→ **Problem**:
Reproduce exactly, from the data that follows, the line with "Shear modulus (GPa): PBEsol", the line with "N 0 -3.086 -2.087", and every line that lies between them.

Dataset entries
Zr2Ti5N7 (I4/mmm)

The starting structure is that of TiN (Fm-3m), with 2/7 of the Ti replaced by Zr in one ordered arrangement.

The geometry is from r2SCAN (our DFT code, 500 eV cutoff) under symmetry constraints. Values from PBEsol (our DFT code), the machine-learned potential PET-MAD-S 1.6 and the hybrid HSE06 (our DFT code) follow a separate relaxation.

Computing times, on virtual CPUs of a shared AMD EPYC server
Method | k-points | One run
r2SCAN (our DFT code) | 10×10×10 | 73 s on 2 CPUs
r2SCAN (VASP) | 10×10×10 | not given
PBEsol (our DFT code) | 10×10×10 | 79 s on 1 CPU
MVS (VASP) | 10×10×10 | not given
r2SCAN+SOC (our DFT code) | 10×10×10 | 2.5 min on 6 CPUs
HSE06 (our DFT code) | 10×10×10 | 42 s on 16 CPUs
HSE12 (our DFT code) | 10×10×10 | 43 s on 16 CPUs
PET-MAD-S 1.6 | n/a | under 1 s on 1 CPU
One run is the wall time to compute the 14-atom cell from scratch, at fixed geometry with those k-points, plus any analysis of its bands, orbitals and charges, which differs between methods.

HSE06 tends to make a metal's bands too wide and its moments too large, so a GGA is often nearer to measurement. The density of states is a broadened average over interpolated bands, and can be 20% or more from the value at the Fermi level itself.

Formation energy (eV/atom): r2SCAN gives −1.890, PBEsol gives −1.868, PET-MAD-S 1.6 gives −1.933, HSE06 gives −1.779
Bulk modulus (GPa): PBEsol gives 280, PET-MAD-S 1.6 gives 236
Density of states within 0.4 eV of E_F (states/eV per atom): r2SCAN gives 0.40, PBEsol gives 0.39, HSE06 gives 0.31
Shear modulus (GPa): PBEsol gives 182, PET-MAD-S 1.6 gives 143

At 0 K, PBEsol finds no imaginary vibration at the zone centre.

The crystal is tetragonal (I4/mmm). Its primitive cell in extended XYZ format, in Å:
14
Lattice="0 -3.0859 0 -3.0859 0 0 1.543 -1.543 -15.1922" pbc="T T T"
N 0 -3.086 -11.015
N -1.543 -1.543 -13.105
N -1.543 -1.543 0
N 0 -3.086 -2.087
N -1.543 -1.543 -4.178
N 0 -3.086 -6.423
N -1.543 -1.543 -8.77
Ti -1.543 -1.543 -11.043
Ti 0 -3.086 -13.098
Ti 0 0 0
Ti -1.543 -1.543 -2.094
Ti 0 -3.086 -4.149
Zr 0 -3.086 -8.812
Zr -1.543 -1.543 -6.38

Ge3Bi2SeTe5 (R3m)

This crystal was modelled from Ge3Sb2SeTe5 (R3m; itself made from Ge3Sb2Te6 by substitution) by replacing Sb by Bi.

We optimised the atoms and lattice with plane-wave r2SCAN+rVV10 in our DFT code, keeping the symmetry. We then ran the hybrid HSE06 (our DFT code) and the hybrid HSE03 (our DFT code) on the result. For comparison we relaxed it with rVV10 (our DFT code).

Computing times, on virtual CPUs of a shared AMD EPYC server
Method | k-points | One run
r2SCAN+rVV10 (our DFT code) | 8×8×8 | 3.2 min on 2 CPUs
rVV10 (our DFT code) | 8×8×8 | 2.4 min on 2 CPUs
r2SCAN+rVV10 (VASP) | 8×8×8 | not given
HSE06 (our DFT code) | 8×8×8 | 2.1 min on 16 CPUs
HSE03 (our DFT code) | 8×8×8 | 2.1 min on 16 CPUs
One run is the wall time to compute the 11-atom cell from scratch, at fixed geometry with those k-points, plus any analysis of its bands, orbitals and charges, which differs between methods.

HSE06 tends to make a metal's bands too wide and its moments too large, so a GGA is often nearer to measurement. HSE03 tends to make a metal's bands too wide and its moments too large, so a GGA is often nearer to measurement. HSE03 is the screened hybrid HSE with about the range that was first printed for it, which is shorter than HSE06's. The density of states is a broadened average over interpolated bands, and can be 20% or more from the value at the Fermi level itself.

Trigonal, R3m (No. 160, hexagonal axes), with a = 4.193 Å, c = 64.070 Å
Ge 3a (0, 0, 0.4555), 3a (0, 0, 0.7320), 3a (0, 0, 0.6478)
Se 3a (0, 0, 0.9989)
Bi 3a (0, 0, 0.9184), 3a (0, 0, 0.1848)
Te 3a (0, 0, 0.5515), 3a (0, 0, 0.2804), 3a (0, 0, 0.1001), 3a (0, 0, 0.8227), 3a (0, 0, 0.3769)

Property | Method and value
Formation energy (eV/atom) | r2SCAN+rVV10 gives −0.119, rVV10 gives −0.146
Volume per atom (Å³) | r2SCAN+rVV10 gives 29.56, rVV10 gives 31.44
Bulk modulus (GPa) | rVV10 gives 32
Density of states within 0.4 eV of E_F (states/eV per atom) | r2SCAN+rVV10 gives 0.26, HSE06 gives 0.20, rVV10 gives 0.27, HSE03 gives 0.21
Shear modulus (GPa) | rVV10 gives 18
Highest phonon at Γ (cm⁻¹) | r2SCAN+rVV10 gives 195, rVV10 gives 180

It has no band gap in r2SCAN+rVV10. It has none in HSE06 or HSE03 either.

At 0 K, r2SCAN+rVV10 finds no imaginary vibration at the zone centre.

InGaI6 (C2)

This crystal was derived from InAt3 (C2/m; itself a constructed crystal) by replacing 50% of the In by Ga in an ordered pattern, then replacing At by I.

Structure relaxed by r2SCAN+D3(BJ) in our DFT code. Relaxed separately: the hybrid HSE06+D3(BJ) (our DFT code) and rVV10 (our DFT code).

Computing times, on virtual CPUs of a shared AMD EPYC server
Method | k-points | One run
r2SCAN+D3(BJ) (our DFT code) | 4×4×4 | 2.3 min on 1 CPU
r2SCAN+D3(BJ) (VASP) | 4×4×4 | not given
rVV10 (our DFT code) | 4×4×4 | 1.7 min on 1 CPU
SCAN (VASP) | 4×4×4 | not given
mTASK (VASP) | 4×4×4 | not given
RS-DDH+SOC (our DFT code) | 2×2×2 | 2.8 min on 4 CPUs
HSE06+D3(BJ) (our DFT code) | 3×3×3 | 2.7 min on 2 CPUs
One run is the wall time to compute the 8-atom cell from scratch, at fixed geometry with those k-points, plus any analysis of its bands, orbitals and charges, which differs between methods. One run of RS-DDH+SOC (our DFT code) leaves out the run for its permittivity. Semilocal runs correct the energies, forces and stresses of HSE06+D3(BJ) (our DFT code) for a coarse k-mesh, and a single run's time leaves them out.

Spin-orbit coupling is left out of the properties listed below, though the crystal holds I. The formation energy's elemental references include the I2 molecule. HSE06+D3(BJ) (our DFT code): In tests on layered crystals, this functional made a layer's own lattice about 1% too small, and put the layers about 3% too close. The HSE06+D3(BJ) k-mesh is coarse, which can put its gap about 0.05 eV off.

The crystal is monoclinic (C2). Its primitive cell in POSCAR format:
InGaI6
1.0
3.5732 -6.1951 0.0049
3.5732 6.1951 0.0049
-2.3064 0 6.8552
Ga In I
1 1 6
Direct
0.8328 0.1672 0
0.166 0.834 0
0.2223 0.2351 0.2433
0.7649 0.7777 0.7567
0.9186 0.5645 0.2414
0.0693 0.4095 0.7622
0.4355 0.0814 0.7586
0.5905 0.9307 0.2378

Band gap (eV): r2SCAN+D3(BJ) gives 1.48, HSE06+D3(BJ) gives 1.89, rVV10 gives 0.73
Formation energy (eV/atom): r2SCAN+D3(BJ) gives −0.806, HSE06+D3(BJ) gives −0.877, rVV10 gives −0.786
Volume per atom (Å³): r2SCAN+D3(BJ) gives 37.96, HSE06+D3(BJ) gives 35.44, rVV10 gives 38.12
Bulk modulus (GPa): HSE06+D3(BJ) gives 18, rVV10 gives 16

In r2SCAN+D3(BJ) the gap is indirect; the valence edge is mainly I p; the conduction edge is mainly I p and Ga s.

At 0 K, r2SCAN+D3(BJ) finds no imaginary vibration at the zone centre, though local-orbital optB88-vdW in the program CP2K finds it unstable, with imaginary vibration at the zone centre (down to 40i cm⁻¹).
* * *
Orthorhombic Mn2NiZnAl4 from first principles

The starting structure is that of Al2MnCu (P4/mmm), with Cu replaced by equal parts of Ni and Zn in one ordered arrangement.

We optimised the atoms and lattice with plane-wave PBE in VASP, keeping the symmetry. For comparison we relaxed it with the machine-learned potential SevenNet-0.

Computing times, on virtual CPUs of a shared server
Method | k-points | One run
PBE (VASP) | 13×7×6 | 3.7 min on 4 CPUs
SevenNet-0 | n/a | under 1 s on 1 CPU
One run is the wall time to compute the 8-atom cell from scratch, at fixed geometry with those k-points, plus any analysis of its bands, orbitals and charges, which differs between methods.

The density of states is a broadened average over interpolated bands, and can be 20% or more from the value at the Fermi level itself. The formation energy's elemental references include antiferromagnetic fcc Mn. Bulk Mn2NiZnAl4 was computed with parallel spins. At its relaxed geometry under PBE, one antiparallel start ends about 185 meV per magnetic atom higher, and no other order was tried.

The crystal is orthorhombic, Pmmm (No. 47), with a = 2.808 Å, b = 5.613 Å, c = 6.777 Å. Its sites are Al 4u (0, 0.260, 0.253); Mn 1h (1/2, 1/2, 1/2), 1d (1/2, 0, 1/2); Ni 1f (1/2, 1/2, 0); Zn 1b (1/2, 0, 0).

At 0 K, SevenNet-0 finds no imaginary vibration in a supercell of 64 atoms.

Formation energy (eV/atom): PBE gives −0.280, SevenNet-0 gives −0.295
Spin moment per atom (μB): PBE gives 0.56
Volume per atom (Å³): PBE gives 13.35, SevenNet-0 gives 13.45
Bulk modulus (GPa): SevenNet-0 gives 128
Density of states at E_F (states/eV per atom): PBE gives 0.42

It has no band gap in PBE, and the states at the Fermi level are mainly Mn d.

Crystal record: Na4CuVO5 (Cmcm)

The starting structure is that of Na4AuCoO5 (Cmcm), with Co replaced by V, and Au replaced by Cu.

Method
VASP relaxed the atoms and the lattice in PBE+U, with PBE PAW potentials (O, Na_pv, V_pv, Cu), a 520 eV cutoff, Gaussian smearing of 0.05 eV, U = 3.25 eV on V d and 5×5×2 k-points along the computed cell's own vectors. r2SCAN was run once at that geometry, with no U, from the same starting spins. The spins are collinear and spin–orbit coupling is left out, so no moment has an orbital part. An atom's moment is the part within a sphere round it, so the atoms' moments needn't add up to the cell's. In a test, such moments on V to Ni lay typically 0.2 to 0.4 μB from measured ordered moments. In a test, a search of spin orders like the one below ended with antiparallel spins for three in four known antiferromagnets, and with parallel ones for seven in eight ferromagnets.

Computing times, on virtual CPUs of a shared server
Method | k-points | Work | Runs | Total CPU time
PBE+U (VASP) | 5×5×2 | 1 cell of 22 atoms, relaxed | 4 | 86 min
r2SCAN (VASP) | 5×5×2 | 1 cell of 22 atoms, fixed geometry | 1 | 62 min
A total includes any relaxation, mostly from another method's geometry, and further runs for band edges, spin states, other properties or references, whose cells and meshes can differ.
...
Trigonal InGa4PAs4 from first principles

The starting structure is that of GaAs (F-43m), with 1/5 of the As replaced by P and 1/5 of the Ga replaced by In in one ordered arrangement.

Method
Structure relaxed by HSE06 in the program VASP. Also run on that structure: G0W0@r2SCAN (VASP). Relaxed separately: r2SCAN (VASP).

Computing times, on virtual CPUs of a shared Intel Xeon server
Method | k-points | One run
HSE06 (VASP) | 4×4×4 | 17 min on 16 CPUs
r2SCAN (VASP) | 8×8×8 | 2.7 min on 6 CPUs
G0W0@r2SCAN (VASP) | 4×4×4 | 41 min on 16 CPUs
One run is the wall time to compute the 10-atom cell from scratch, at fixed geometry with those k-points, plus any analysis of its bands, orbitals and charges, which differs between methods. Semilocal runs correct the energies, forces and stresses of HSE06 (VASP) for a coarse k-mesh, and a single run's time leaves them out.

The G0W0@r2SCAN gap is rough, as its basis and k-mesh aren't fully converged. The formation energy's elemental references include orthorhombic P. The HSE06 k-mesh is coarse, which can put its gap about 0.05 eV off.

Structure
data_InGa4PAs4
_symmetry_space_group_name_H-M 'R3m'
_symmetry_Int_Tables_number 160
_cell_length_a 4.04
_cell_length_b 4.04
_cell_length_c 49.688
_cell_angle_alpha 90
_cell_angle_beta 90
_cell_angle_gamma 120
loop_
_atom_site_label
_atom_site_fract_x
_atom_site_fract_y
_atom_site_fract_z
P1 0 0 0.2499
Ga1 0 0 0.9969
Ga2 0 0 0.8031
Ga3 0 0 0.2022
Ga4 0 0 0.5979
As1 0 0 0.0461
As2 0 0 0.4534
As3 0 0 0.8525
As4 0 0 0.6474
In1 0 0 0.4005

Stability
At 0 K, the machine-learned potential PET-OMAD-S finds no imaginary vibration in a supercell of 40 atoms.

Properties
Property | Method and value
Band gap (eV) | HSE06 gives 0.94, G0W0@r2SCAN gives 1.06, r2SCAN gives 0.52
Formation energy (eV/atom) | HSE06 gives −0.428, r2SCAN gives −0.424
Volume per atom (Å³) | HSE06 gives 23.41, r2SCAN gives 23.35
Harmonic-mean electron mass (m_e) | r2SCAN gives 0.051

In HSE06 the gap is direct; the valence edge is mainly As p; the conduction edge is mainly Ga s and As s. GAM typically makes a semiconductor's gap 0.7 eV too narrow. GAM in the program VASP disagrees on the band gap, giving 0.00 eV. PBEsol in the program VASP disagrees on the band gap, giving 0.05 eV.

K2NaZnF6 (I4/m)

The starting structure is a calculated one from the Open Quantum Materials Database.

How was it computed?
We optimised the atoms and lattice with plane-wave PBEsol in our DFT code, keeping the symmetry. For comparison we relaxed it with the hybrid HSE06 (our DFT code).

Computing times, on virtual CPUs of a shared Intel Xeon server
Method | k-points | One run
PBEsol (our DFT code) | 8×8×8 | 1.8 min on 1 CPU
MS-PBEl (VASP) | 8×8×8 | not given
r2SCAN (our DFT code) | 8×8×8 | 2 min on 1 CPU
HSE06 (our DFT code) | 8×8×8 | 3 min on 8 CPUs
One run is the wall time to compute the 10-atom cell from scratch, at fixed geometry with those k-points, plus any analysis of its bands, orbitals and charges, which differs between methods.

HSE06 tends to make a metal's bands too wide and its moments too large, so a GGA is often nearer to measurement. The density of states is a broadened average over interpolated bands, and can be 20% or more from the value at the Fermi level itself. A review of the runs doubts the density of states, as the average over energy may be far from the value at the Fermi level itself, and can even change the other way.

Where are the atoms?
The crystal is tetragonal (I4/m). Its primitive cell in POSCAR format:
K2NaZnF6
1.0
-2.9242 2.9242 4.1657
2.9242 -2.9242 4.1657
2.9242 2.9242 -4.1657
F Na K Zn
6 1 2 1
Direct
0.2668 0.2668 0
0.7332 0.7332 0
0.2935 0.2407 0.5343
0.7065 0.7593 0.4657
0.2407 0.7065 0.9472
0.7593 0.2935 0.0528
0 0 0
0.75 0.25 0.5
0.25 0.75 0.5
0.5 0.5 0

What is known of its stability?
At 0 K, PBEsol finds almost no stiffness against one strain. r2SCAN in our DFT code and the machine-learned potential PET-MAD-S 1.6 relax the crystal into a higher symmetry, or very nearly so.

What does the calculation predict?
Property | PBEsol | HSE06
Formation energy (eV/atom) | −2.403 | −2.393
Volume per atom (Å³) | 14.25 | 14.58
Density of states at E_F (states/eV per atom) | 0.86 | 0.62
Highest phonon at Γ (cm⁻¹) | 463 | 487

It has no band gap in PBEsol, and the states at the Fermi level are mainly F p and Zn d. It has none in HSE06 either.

→ **Response to the exercise**:
Shear modulus (GPa): PBEsol gives 182, PET-MAD-S 1.6 gives 143

At 0 K, PBEsol finds no imaginary vibration at the zone centre.

The crystal is tetragonal (I4/mmm). Its primitive cell in extended XYZ format, in Å:
14
Lattice="0 -3.0859 0 -3.0859 0 0 1.543 -1.543 -15.1922" pbc="T T T"
N 0 -3.086 -11.015
N -1.543 -1.543 -13.105
N -1.543 -1.543 0
N 0 -3.086 -2.087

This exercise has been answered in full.